The sales process doesn’t end when the customer pays for the products at the register. In fact, the after-sales process can be the make-or-break point of gaining loyal customers. And for small businesses, having loyal customers is the key to success.

If you are running a business and you’re not sure how to handle your warranty management system, or don’t even have a return policy written, consider these tips carefully:

1. Know the reasons for returns

Before you write your return policy, you should be aware of the possible reasons for customers returning products to stores:

  • They bought the wrong item
  • The item is damaged or defective
  • They changed their mind and no longer want it
  • They received it as a gift and want to return it
  • 2. Establish rules with receipts

    In all stores that accept returns, receipts are required in order to complete the transaction. Not only do receipts make it easier for customers to return their purchased items, but they will also protect your business from fraud.

    Once you’ve established in your return policy that receipts are required, make this clear to your customers by writing the policy on the receipt,letting them know verbally while at the register, posting a ‘No Receipt, No Return or Exchange’ sign in your store, or a combination of these methods.

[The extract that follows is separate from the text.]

Simulation summary

We ran DFT-PBEsol on ZrCo$_{3}$Si$_{2}$ (P6/mmm) and found that its stiffness matrix element C33 is 450.4 GPa, its stiffness matrix element C44 is 127.5 GPa, its ν$_{VRH}$ is 0.239, its longitudinal sound velocity v$_{l}$ (polycrystalline) is 7.503 km s⁻¹, its transverse wave speed c$_{T}$ in a polycrystalline solid is 4.396 km s⁻¹ and its θ$_{D}$^el is 625.8 K. When TiPdP (P-62m) is calculated with DFT-PBEsol, the stiffness matrix element C33 is 267.4 GPa, the stiffness matrix element C44 is 101.4 GPa, the ν$_{VRH}$ is 0.303, the longitudinal sound velocity v$_{l}$ (polycrystalline) is 6.425 km s⁻¹, the transverse wave speed c$_{T}$ in a polycrystalline solid is 3.416 km s⁻¹ and the θ$_{D}$^el is 471.2 K. We ran rVV10 on Zr$_{3}$SnSe$_{8}$ (R-3m) and found that its stiffness matrix element C33 is 37.52 GPa, its stiffness matrix element C44 is 3.52 GPa, its max. Γ phonon freq. (computed cell) is 229.9 cm⁻¹, its energy relative to the composition-weighted average of SnSe$_{2}$ and ZrSe$_{2}$ in their R-3m forms is 36.35 meV/atom and its ν$_{VRH}$ is 0.341. When SrNi$_{2}$Al$_{3}$ (P6/mmm) is calculated with DFT-PBEsol, the stiffness matrix element C33 is 150.8 GPa, the stiffness matrix element C44 is 61.81 GPa, the ν$_{VRH}$ is 0.283, the longitudinal sound velocity v$_{l}$ (polycrystalline) is 5.778 km s⁻¹, the transverse wave speed c$_{T}$ in a polycrystalline solid is 3.177 km s⁻¹ and the θ$_{D}$^el is 411.2 K. We ran DFT-PBEsol on Ta5WCN5 (P3m1) and found that its stiffness matrix element C33 is 825.9 GPa, its stiffness matrix element C44 is 216.9 GPa, its ν$_{VRH}$ is 0.231, its longitudinal sound velocity v$_{l}$ (polycrystalline) is 6.637 km s⁻¹, its transverse wave speed c$_{T}$ in a polycrystalline solid is 3.927 km s⁻¹ and its θ$_{D}$^el is 589.1 K. When Pt$_{4}$Pd$_{6}$LiZn (I4/mmm) is calculated with DFT-PBEsol, the stiffness matrix element C33 is 221.1 GPa, the stiffness matrix element C44 is 92.72 GPa, the ν$_{VRH}$ is 0.353, the longitudinal sound velocity v$_{l}$ (polycrystalline) is 4.405 km s⁻¹, the transverse wave speed c$_{T}$ in a polycrystalline solid is 2.099 km s⁻¹ and the θ$_{D}$^el is 290.1 K. When Li2LaInO4 (I-42m) is calculated with DFT-PBEsol, the stiffness matrix element C33 is 97.79 GPa, the stiffness matrix element C44 is 25.15 GPa, the ν$_{VRH}$ is 0.342, the longitudinal sound velocity v$_{l}$ (polycrystalline) is 4.955 km s⁻¹, the transverse wave speed c$_{T}$ in a polycrystalline solid is 2.428 km s⁻¹ and the θ$_{D}$^el is 351.4 K. We ran DFT-PBEsol on TaNiAs (P-62m) and found that its stiffness matrix element C33 is 253.2 GPa, its stiffness matrix element C44 is 88.12 GPa, its ν$_{VRH}$ is 0.350, its longitudinal sound velocity v$_{l}$ (polycrystalline) is 4.959 km s⁻¹, its transverse wave speed c$_{T}$ in a polycrystalline solid is 2.383 km s⁻¹ and its θ$_{D}$^el is 331.9 K. We ran DFT-PBEsol on Zr$_{2}$PtH$_{2}$ (I4/mmm) and found that its stiffness matrix element C33 is 232.7 GPa, its stiffness matrix element C44 is 52.48 GPa, its polarization-averaged intraband plasma energy is 5.290 eV, its Drude ħω_p (ab-plane component) is 5.624 eV, its intraband plasma frequency ω$_{p}$ (E ∥ c) is 4.549 eV and its directionally averaged resistivity–mean free path product is 8.311 10⁻¹⁶ Ω m². We ran DFT-PBEsol on Ta4Au (I4/m) and found that its stiffness matrix element C33 is 267.0 GPa, its stiffness matrix element C44 is 80.98 GPa, its ν$_{VRH}$ is 0.357, its longitudinal sound velocity v$_{l}$ (polycrystalline) is 4.132 km s⁻¹, its transverse wave speed c$_{T}$ in a polycrystalline solid is 1.946 km s⁻¹ and its θ$_{D}$^el is 251.1 K. When Y$_{2}$MoO$_{2}$ (I4/mmm) is calculated with DFT-PBEsol (remark: not the ground state), the stiffness matrix element C33 is 97.62 GPa, the stiffness matrix element C44 is 29.55 GPa, the maximum local spin moment is 3.232 μ_B, the ν$_{VRH}$ is 0.306, the longitudinal sound velocity v$_{l}$ (polycrystalline) is 4.846 km s⁻¹ and the transverse wave speed c$_{T}$ in a polycrystalline solid is 2.561 km s⁻¹. When Ta$_{2}$WMoSe$_{8}$ (P3m1) is calculated with rVV10, the stiffness matrix element C33 is 57.44 GPa, the stiffness matrix element C44 is 9.81 GPa and the ν$_{VRH}$ is 0.273. We ran DFT-HSE06 on Ag$_{2}$Ni$_{3}$Zn (P4/mmm) (remark: doubtful: it relaxed to a cell whose proportions differ from the given one's by over 8%) and found that its stiffness matrix element C33 is 152.3 GPa, its stiffness matrix element C44 is 94.95 GPa, its ν$_{VRH}$ is 0.343, its longitudinal sound velocity v$_{l}$ (polycrystalline) is 4.576 km s⁻¹, its transverse wave speed c$_{T}$ in a polycrystalline solid is 2.238 km s⁻¹ and its θ$_{D}$^el is 316.5 K. When BaMgBiF (P4/nmm) is calculated with DFT-r2SCAN, the stiffness matrix element C33 is 47.32 GPa, the stiffness matrix element C44 is 28.73 GPa, the ν$_{VRH}$ is 0.248, the longitudinal sound velocity v$_{l}$ (polycrystalline) is 3.464 km s⁻¹, the transverse wave speed c$_{T}$ in a polycrystalline solid is 2.006 km s⁻¹ and the θ$_{D}$^el is 221.5 K. When Sr3Sc4O9 (R3) is calculated with DFT-PBEsol, the stiffness matrix element C33 is 254.5 GPa, the stiffness matrix element C44 is 42.28 GPa, the ν$_{VRH}$ is 0.300, the longitudinal sound velocity v$_{l}$ (polycrystalline) is 6.872 km s⁻¹, the transverse wave speed c$_{T}$ in a polycrystalline solid is 3.675 km s⁻¹ and the θ$_{D}$^el is 513.5 K. When Mg$_{2}$Y$_{2}$LuIn (P-3m1) is calculated with DFT-PBEsol, the stiffness matrix element C33 is 122.0 GPa, the stiffness matrix element C44 is 27.37 GPa, the max. Γ phonon freq. (computed cell) is 238.3 cm⁻¹, the energy relative to the composition-weighted average of Mg$_{2}$Y$_{3}$In and Mg$_{2}$Lu$_{3}$In in their P-3m1 forms is -4.677 meV/atom, the ν$_{VRH}$ is 0.254 and the longitudinal sound velocity v$_{l}$ (polycrystalline) is 4.093 km s⁻¹. When ordered Hf$_{1.5}$Zr$_{0.5}$Pd (P4mm) is calculated with DFT-PBEsol, the stiffness matrix element C33 is 172.7 GPa, the stiffness matrix element C44 is 77.63 GPa, the polarization-averaged intraband plasma energy is 4.467 eV, the Drude ħω_p (ab-plane component) is 4.685 eV, the intraband plasma frequency ω$_{p}$ (E ∥ c) is 3.994 eV and the directionally averaged resistivity–mean free path product is 12.80 10⁻¹⁶ Ω m². We ran DFT-PBEsol on HfZrTi$_{2}$As$_{2}$ (I4mm) and found that its stiffness matrix element C33 is 283.3 GPa, its stiffness matrix element C44 is 72.87 GPa, its ν$_{VRH}$ is 0.280, its longitudinal sound velocity v$_{l}$ (polycrystalline) is 5.524 km s⁻¹, its transverse wave speed c$_{T}$ in a polycrystalline solid is 3.054 km s⁻¹ and its θ$_{D}$^el is 393.9 K. We ran DFT-PBEsol on Y3PtZn2 (P-3m1) and found that its stiffness matrix element C33 is 143.8 GPa, its stiffness matrix element C44 is 34.27 GPa, its polarization-averaged intraband plasma energy is 3.623 eV, its Drude ħω_p (ab-plane component) is 3.841 eV, its intraband plasma frequency ω$_{p}$ (E ∥ c) is 3.143 eV and its directionally averaged resistivity–mean free path product is 17.44 10⁻¹⁶ Ω m². When Mg$_{2}$Zr$_{2}$Hg (I4/mmm) is calculated with HSE12, the stiffness matrix element C33 is 82.81 GPa, the stiffness matrix element C44 is 66.87 GPa and the ν$_{VRH}$ is 0.321. When NbNi2Si2 (P4/mbm) is calculated with DFT-PBEsol, the stiffness matrix element C33 is 338.4 GPa, the stiffness matrix element C44 is 61.89 GPa, the ν$_{VRH}$ is 0.309, the longitudinal sound velocity v$_{l}$ (polycrystalline) is 6.749 km s⁻¹, the transverse wave speed c$_{T}$ in a polycrystalline solid is 3.547 km s⁻¹ and the θ$_{D}$^el is 512.3 K. We ran DFT-PBEsol on Nb5C2N3 (P-6m2) and found that its stiffness matrix element C33 is 809.5 GPa, its stiffness matrix element C44 is 159.1 GPa, its ν$_{VRH}$ is 0.250, its longitudinal sound velocity v$_{l}$ (polycrystalline) is 8.377 km s⁻¹, its transverse wave speed c$_{T}$ in a polycrystalline solid is 4.838 km s⁻¹ and its θ$_{D}$^el is 721.4 K. When KGeO6I (P312) is calculated with DFT-PBEsol, the stiffness matrix element C33 is 52.01 GPa, the stiffness matrix element C44 is 15.81 GPa, the ν$_{VRH}$ is 0.280, the longitudinal sound velocity v$_{l}$ (polycrystalline) is 4.902 km s⁻¹, the transverse wave speed c$_{T}$ in a polycrystalline solid is 2.710 km s⁻¹ and the θ$_{D}$^el is 366.3 K. When low cristobalite (silicon dioxide) is calculated with DFT-r2SCAN, the stiffness matrix element C33 is 45.73 GPa, the stiffness matrix element C44 is 75.96 GPa, the ν$_{VRH}$ is -0.244, the longitudinal sound velocity v$_{l}$ (polycrystalline) is 5.527 km s⁻¹, the transverse wave speed c$_{T}$ in a polycrystalline solid is 4.274 km s⁻¹ and the θ$_{D}$^el is 558.8 K. Experimentally, it has a C33 of 42.4 GPa (single crystal, Brillouin scattering), a C44 of 67.2 GPa (single crystal, Brillouin scattering), a Poisson's ratio of -0.166 (low cristobalite) and a Debye temperature of 475 K (α-cristobalite, calorimetric, low-temperature limit, approximate). Experimentally, SiO2 (amorphous) has a transverse speed of sound of 3.76 km/s. Experimentally, SiO2 (amorphous, fused quartz) has a longitudinal speed of sound of 5.96 km/s.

    3. Decide if you want to require ID

    Some people may be stealing from other customers and returning the stolen items at your stores. This and other fraudulent activity can be prevented by requiring an ID when customers return their items at your store. With an ID, you can easily identify the people that are repeatedly coming into your store to return items. This record will also allow you to help customers who suspect that their items have been stolen and returned to your store.

    4. Write rules for refund

    When customers return their purchases to your store, how will you refund them? This part of your return policy is one of the most critical since most disputes with customers arise from issues with cash. You can choose from the following policies:

  • Full cash refund
  • Even exchange
  • Card refund
  • Store credit
  • Note that you don’t employ only one refund policy for all of your items. Depending on the nature of your business, you might want to apply different refund rules for different products. For example, you might want to set restrictions on items that have been bought on clearance sales, etc.

    5. Set a time

    How much time does your customer have before they can return the product with a refund? Businesses usually set their time-frame for 7, 14, 30, 60, or 90 days and beyond. Again, this rule will depend on the type of product. For example, edibles can be returned within 7 days, electronics within 30, and furniture within 90 days, etc.

    Having a return policy is an integral part of small business operations. Not only will this policy protect you from fraudulent activity; it will also promote after-sales service and help your business create better relationships with customers.